Though these are not the object of the movie, the glimpses of America circa 1973 are of some interest, just to see how things have changed just in the course of my lifetime (I was 3 then). The fashions and hair of course were atrocious, though that is a minor point. Most of the regular people over age 45 or so look much older than people the same age do now; their skin is sallow and rather nasty-looking--I remember this in the older people I knew at the time too--perhaps from smoking and drinking too much hard liquor. A one point they were interviewing a soldier who had been a POW for seven years on the back stoop of his parents' house in New Jersey and the screen door and the iron railing were the exact same ones that my grandmother had at the time. There was a section where they interspersed scenes from a high school football game in Ohio with some of the war footage, including a genuinely insane halftime speech delivered by one of the coaches, which did not quite work, though there was an awesomely cute cheerleader who admitted to the camera that she was too wrapped up in her own life to think much about the war in Vietnam.
It is ironic that global communism, which wide swathes of the American populace were so obsessed with for so long to, at times, the point of madness, at the moment looks like it may have been the best thing that ever happened to the American laboring classes.

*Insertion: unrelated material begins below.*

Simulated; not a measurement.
{"formula": "Na2PbVCl6", "space_group": "R3", "property": "relaxed structure and formation energy", "method": {"name": "r²SCAN+U+rVV10 (U = 1 eV on V)", "program": "dft", "known_error": "On oxides and halides with a U in our tests, it missed measured formation enthalpies by 0.03 eV per atom and volumes by 2% on average. Its competing phases and elements may have used any of our builds. Put on one zero, their energies agreed within 0.13 meV per atom in nine of ten, but about one magnetic run in fifty ended in another state."}, "notes": ["A learned potential took the relaxation's first steps, and DFT finished it. No distortion of lower symmetry was looked for, except any that an order of spins or orbitals brings, so the crystal may be unstable against one.", "The values with spin–orbit coupling rest on a further run, with no atom moved and the spins started along c. All the others leave it out. In our tests on four compounds of Pb, formation energies lay 0.12 eV per atom below measured enthalpies on average without the coupling, and 0.03 below with it.", "The hull is built from a list of measured and predicted phases of these elements, in the same method. Most of those were relaxed by a learned potential and then loosely by DFT, which in a few left the potential's cell as it was.", "The energies of the metals with a U, and of O₂, F₂ and Cl₂, each have a shift that is fitted to measured formation enthalpies.", "A label such as Na1 counts that element's sites, in the structure's order.", "The formation energy is relative to bcc Na, fcc Pb, V's fitted energy and Cl₂'s fitted energy.", "Our list of phases has no other structure of this formula, so none was compared.", "In our tests on five chlorides and bromides, the gap in r²SCAN with a U was up to 1.5 eV too narrow.", "With spin–orbit coupling a gap in r²SCAN+U+rVV10 is usually too narrow, so it needn't be nearer the real one than the gap without.", "r²SCAN+U+rVV10 can choose the wrong magnetic order, or give one to a crystal that really has none."], "caution": "Some of these results are doubtful; see the notes after them.", "values": {"formation_energy_eV_per_atom": -1.689, "energy_above_hull_meV_per_atom": 51, "band_gap_eV": 2.69, "gap_is_direct": false, "least_direct_gap_eV": 2.79, "density_g_per_cm3": 3.45, "volume_Å3_per_atom": 24.89, "magnetic_order": "ferromagnetic", "kind_of_order_is_decided_in_this_method": false, "net_moment_μB_per_formula_unit": 3.0, "formation_energy_with_spin_orbit_eV_per_atom": -1.658, "band_gap_with_spin_orbit_eV": 2.12, "dimensions_of_bonding": 3, "is_polar": true, "nearest_neighbours_Å": {"V–Cl": 2.52, "Na–Cl": 2.69, "Pb–Cl": 2.83}, "neighbours": {"Na1": "6 Cl (3 at 2.69 and 3 at 2.83 Å) [NaCl₆ octahedron, angles 78 to 102°]", "Na2": "6 Cl (3 at 2.73 and 3 at 2.86 Å) [NaCl₆ octahedron, angles 73 to 103°]", "Pb": "6 Cl (3 at 2.83 and 3 at 2.95 Å) [PbCl₆ octahedron, angles 83 to 99°]", "V": "6 Cl at 2.52 Å [VCl₆ octahedron, angles 86 to 94°]", "Cl1": "1 V at 2.52 Å, 2 Na at 2.73 and 2.83 Å and 1 Pb at 2.95 Å", "Cl2": "1 V at 2.52 Å, 2 Na at 2.69 and 2.86 Å and 1 Pb at 2.83 Å"}, "shortest_distances_of_other_pairs_Å": {"Na–Pb": 3.6, "Na–V": 3.63}, "lowest_mixture_of_other_formulas": [{"formula": "NaCl", "space_group": "Fm-3m", "share_of_atoms": 0.4, "formation_energy_eV_per_atom": -2.091, "structure_is_from": "the Materials Project"}, {"formula": "PbCl2", "space_group": "Pnma", "share_of_atoms": 0.3, "formation_energy_eV_per_atom": -1.389, "structure_is_from": "the Materials Project"}, {"formula": "VCl2", "space_group": "P-3m1", "share_of_atoms": 0.3, "formation_energy_eV_per_atom": -1.623, "structure_is_from": "the Materials Project"}], "energy_above_that_mixture_meV_per_atom": 51}, "structure": {"cell": {"a": 6.842, "c": 18.42}, "sites": [["Na", "3a", 0, 0, 0], ["Na", "3a", 0, 0, 0.489], ["Pb", "3a", 0, 0, 0.1953], ["V", "3a", 0, 0, 0.6862], ["Cl", "9b", 0.0125, 0.3668, 0.4257], ["Cl", "9b", 0.0408, 0.6583, 0.268]], "relaxed_in": "r²SCAN+U+rVV10 (U = 1 eV on V)", "before_relaxation": {"source": "a calculated one from the Alexandria database", "space_group": "R3", "cell": {"a": 6.953, "c": 18.6}, "sites": [["Na", "3a", 0, 0, 0], ["Na", "3a", 0, 0, 0.4893], ["Pb", "3a", 0, 0, 0.1978], ["V", "3a", 0, 0, 0.6894], ["Cl", "9b", 0.0169, 0.3765, 0.4287], ["Cl", "9b", 0.0507, 0.6687, 0.2729]]}}, "notes_on_the_results": {"notes": ["Another state ties with parallel spins, which are shown by convention.", "The lowest orders that were compared lie within 1 meV per magnetic atom of each other, so in this method the crystal would order only below about 10 K, if at all, unless other pairs of spins couple more strongly.", "Through its 6 Cl, Na1 shares a face with 1 Pb, edges with 3 V, and corners with 6 Na (Na–Cl–Na 123 to 135°) and 3 Pb. Through its 6 Cl, Na2 shares a face with 1 V, edges with 3 Pb, and corners with 6 Na (Na–Cl–Na 123 to 135°) and 3 V. Through its 6 Cl, Pb shares a face with 1 Na, edges with 3 Na, and corners with 3 Na and 6 V. Through its 6 Cl, V shares a face with 1 Na, edges with 3 Na, and corners with 3 Na and 6 Pb.", "The magnetic order is undecided, since the lowest states are too close to rank with confidence.", "The gap depends on the order: in r²SCAN+U+rVV10 and on the same k-points, another state, with opposed spins and no net moment, has a gap that is 0.20 eV wider.", "Occupations of the d shells' natural orbitals, out of 1 for each spin, with U = 1 eV on V: V, majority 0.99 × 3, 0.15 × 2 and minority 0.12 × 2, 0.03 × 3.", "The band gap is indirect, from the zone-boundary point k = (0, 0.5, 1) to the zone-boundary point k = (0.5, 0, 0.5). Both edges of the gap belong to the majority spin. The least direct gap within one spin lies at the zone-boundary point k = (0.5, 0, 0.5). Here k is in the reciprocal axes of the conventional cell."]}, "run_times": {"relaxation_and_ground_state": ["The learned potential PET-OMat, first guess at the structure, which DFT may not use (10 atoms): 11 s on 4 vCPUs (Intel Xeon).", "r²SCAN+U+rVV10 single point, 3 runs (10 atoms, spin-polarised): from 23 s (50 k-points, light settings) to 28 s (4×4×4 k-mesh, light settings) on 4 vCPUs (Intel Xeon), summing to 79 s.", "r²SCAN+U+rVV10 single point, 5 runs (spin-polarised): from 7 s (20 atoms, 25 k-points, light settings) to 21 s (20 atoms, 98 k-points) on 16 vCPUs, summing to 75 s.", "r²SCAN+U+rVV10 relaxation (10 atoms, 50 k-points, spin-polarised, 6 steps): 7 s on 16 vCPUs (AMD EPYC).", "r²SCAN+U+rVV10 single point (10 atoms, 50 k-points, light settings): 46 s on 4 vCPUs (Intel Xeon).", "r²SCAN+U+rVV10 single point with band energies, 2 runs (10 atoms, 196 k-points, spin-polarised): 19 s (bands at 14 k-points) and 21 s (bands at 43 k-points) on 16 vCPUs (Intel Xeon).", "r²SCAN+U+rVV10 single point with band energies (10 atoms, 3×3×3 k-mesh, bands at 15 k-points, spin-polarised): 32 s on 4 vCPUs (Intel Xeon).", "r²SCAN+U+rVV10+SOC single point with band energies, 2 runs (10 atoms, 3×3×3 k-mesh): 18 s (with a search for the band edges over many further k-points) and 22 s (bands at 15 k-points) on 16 vCPUs (Intel Xeon).", "Together these used 54 vCPU-minutes."]}}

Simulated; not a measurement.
{"formula": "C20H32Cl2MnN4O12", "space_group": "P-1", "property": "refractive index and optical absorption", "method": {"name": "r²SCAN+rVV10 by independent particles, moved to HSE06's gap, without excitons, local fields, phonons or spin–orbit coupling", "program": "dft", "known_error": "We have no test on magnets, and in our tests on 54 other crystals with direct gaps over 1.2 eV, it missed the refractive index measured below the gap by 3% on average."}, "notes": ["The onsets share the error of HSE06's gap. We have no test on such magnets, and in our tests on 44 magnetic insulators of 3d metals HSE06 missed the measured gap by 0.7 eV on average.", "Coordinates of k are in the reciprocal axes of the conventional cell.", "The remaining notes are on the crystal's structure and ground state.", "Without a U, the gap in r²SCAN+rVV10 of a compound with moments on an open d shell can be several times too narrow.", "r²SCAN+rVV10 can choose the wrong magnetic order, or give one to a crystal that really has none."], "caution": "Some of these results are doubtful; see the notes after them.", "structure": {"cell": {"a": 6.396, "b": 10.254, "c": 10.401, "alpha": 84.79, "beta": 74.57, "gamma": 89.92}, "sites": [["N", "2i", 0.2074, 0.692, 0.5842], ["N", "2i", 0.3415, 0.0789, 0.3209], ["H", "2i", 0.1218, 0.593, 0.7743], ["H", "2i", 0.1387, 0.824, 0.7876], ["H", "2i", 0.1541, 0.7599, 0.9298], ["H", "2i", 0.1108, 0.7882, 0.1468], ["H", "2i", 0.1669, 0.3757, 0.693], ["H", "2i", 0.1751, 0.9119, 0.2076], ["H", "2i", 0.2084, 0.1993, 0.6171], ["H", "2i", 0.2184, 0.4037, 0.9443], ["H", "2i", 0.2611, -0.0104, 0.5138], ["H", "2i", 0.297, 0.7788, 0.3905], ["H", "2i", 0.315, 0.1847, 0.9305], ["H", "2i", 0.3437, 0.5674, 0.29], ["H", "2i", 0.4276, 0.0568, 0.8758], ["H", "2i", 0.3689, 0.3956, 0.2151], ["H", "2i", 0.413, 0.1757, 0.1318], ["H", "2i", 0.4613, 0.3747, 0.9233], ["Mn", "1a", 0, 0, 0], ["C", "2i", 0.1719, 0.5804, 0.6685], ["C", "2i", 0.1972, 0.4597, 0.6192], ["C", "2i", 0.2559, 0.2025, 0.5089], ["C", "2i", 0.2593, 0.448, 0.4812], ["C", "2i", 0.2695, 0.6847, 0.4497], ["C", "2i", 0.2834, 0.084, 0.4553], ["C", "2i", 0.2866, 0.3206, 0.4261], ["C", "2i", 0.295, 0.5656, 0.3979], ["C", "2i", 0.3443, 0.3104, 0.2875], ["C", "2i", 0.3704, 0.1903, 0.2372], ["O", "2i", 0.0612, 0.875, 0.172], ["O", "2i", 0.1165, 0.8401, 0.8831], ["O", "2i", 0.1829, 0.8065, 0.6295], ["O", "2i", 0.3203, 0.089, 0.952], ["O", "2i", 0.3319, 0.3487, 0.8978], ["O", "2i", 0.3711, 0.9644, 0.2721], ["Cl", "2i", 0.2087, 0.6027, 0.0604]], "relaxed_in": "r²SCAN+rVV10", "starting_structure": "a measured one from the Crystallography Open Database"}, "values": {"refractive_index_at_long_wavelengths": 1.78, "electronic_permittivity": 3.18, "refractive_index_at_589_nm": 1.86, "refractive_index_at_589_nm_by_polarisation": {"along a": 1.52, "at 30° from c": 1.74, "at 22° from b": 2.24}, "birefringence_at_long_wavelengths": 0.588, "birefringence_at_589_nm": 0.723, "abbe_number": null, "onset_of_direct_absorption_at_1_per_μm_eV": 2.83, "onset_above_band_gap_eV": 0.33, "onset_of_direct_absorption_at_10_per_μm_eV": 3.74, "direct_absorption_at_589_nm_per_μm": 0, "efficiency_of_an_ideal_solar_cell_0.5_μm_thick_by_direct_absorption_percent": 4.1}, "ground_state": {"method": "r²SCAN+rVV10", "program": "dft", "energy_above_hull_meV_per_atom": 245, "magnetic_order": "ferromagnetic", "kind_of_order_is_decided_in_this_method": false}, "notes_on_the_results": {"notes": ["Every transition is moved up by 1.66 eV, which makes the least direct gap 2.51 eV, as in HSE06. That is also its band gap.", "The transition across r²SCAN+rVV10's least direct gap, at the zone-boundary point k = (0, 0, 0.5), is forbidden or nearly so: its Kane energy 2|p|²/m is under 0.01 eV. The first transition at that point whose mean Kane energy is 1 eV or more lies 1.20 eV higher.", "Direct absorption that is under 1 per μm, but can still matter in a thick piece, begins at the least direct gap of 2.51 eV.", "Some polarisation reaches 1 per μm at 2.77 eV, and each has done so by 5.00 eV. But they don't all reach it at once until 5.38 eV.", "Up to 10 eV, the mean ε₂, smoothed by 0.1 eV, has 5 peaks, of which the lowest in energy and the most prominent are 0.14 at 2.9 eV, 3.9 at 3.9 eV, 3.2 at 4.7 eV and 2.1 at 6.4 eV.", "The mean index rises by 0.0757 from 656 to 486 nm, for an Abbe number of 11.3, which doesn't count, since the crystal absorbs at or near those wavelengths.", "Sunlight (AM1.5G) offers 6.1 mA/cm² above the band gap of 2.51 eV, of which a film 500 nm thick on a mirror, with no reflection at its front, absorbs 2.0. With only the radiative loss of a perfect absorber with that gap, a film's efficiency would be 4.1%. That is as uncertain as the absorption near the edge.", "The shift exceeds the gap that it corrects, so the strength of the absorption near the edge is uncertain. Where that absorption is strong, the index is uncertain too, even at long wavelengths. In a magnet one shift for all transitions is crude, and those within an ion's own shell, which colour many such crystals, are missing.", "The remaining notes are on the crystal's structure and ground state.", "Its volume ends 7% smaller and its cell's a ends 6% shorter than in the measured structure from which it began. The calculation leaves out thermal and zero-point expansion.", "The magnetic order is undecided, since the lowest states are too close to rank with confidence."]}, "run_times": {"this_property": ["HSE06 single point with band energies (71 atoms, 12 k-points, bands at 4 k-points, spin-polarised): 80 s on 32 vCPUs (Intel Xeon).", "r²SCAN+rVV10 single point with independent-particle optics (71 atoms, 72 k-points, 36-point k-mesh for the optics, 288 bands, k·p interpolation between the k-points, spin-polarised): 4.4 min on 16 vCPUs (Intel Xeon).", "r²SCAN+rVV10 single point with independent-particle optics (71 atoms, 72 k-points, 1 k-point for the optics, 89 empty bands, spin-polarised): 5.3 min on 16 vCPUs (Intel Xeon).", "Together these used 3.3 vCPU-hours."]}}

This film was produced of course by the legendary so-cool-it-was-actually-scary 70s Hollywood mogul Bert Schneider, who was one of the more interesting characters of that era to me. His rougish production company backed Easy Rider and Five Easy Pieces among other iconic films of the era. Babes and cocaine were part of the workday at the BBS offices. Given how cool he was, his downfall shortly after this film is puzzling to me. I guess he made some powerful enemies, but still, a guy with that much charisma and sense for the business seems like he should not have receded from any position of influence that easily.
The 4th movie in these sets always gets the sloppiest review. I know I should cut them down, and do one post, one movie, but then I might be tempted to go on forever about each movie and I don't want to do that.